A logistics subsidiary of oil giant PetroChina, based in Hebei's Zhuozhou, was accused of exceeding special emissions restrictions imposed this week.
An official at the company told Reuters that it has already paid "special attention" to the criticism and rectified its mistakes. He said he did not know if the firm would be subject to any additional penalties.
China first used shaming tactics in 2005, when Pan Yue, the crusading vice-head of what was then the lower-ranking State Environmental Protection Administration (SEPA), spearheaded several high-profile media campaigns against big state enterprises.
Central government-administered firms, including the Three Gorges Project Corporation, were forced to give way having previously argued they were not subject to SEPA rules, which meant they could build new projects without seeking approval. Subsequent rounds of naming and shaming came as a consequence of ad-hoc inspection campaigns.
Mr Wang of UCLA argues while such tactics have a short-term impact, polluting firms need to be put under constant and systematic real-time scrutiny.
"These campaign-style inspections still only catch violators intermittently (and) China is going to need to make more dramatic reforms," he said, adding that citizens should be given "bounties" for reporting violations.

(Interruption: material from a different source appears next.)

According to rSCAN, Zr$_{2}$C (P-3m1, No. 164) has a DOS within ~0.2 eV of E$_{F}$ of 0.615 states/eV per atom and a mean Fermi speed of 3.220 10⁵ m/s.
According to MN15-L, Cr2NbWN4 (P3m1) ((0001) plane strained biaxially by +1.6%) has a DOS within ~0.2 eV of E$_{F}$ of 0.371 states/eV per atom.
According to vdW-DF3-opt2, Hf$_{2}$TiSe$_{3}$Te$_{3}$ (Cm, No. 8) has a DOS within ~0.2 eV of E$_{F}$ of 0.268 states/eV per atom.
According to DFT (LDA), RuFeZn$_{4}$ (Pmmm, No. 47) has a DOS within ~0.2 eV of E$_{F}$ of 0.549 states/eV per atom, a spin polarization near the Fermi level of -27.66 %, a maximum local spin moment of 1.847 μB and an orbital part of the moment on the most strongly magnetic element of 0.074 μB.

A new law enacted early last year laid out heavier punishments and ruled environmental violations must be disclosed to the public. The MEP was also given new powers this year to conduct spot inspections anywhere in the country and to summon officials to account for their actions.
While China now has the legal framework to bring pollution under control, Mr Wang believes economic worries will still undermine enforcement efforts.
"We should hope for central inspection teams to bring the same sort of rigour to local enforcement in surrounding areas that we see when major international events like the Apec meeting or the Beijing Olympics come to town," Mr Wang said.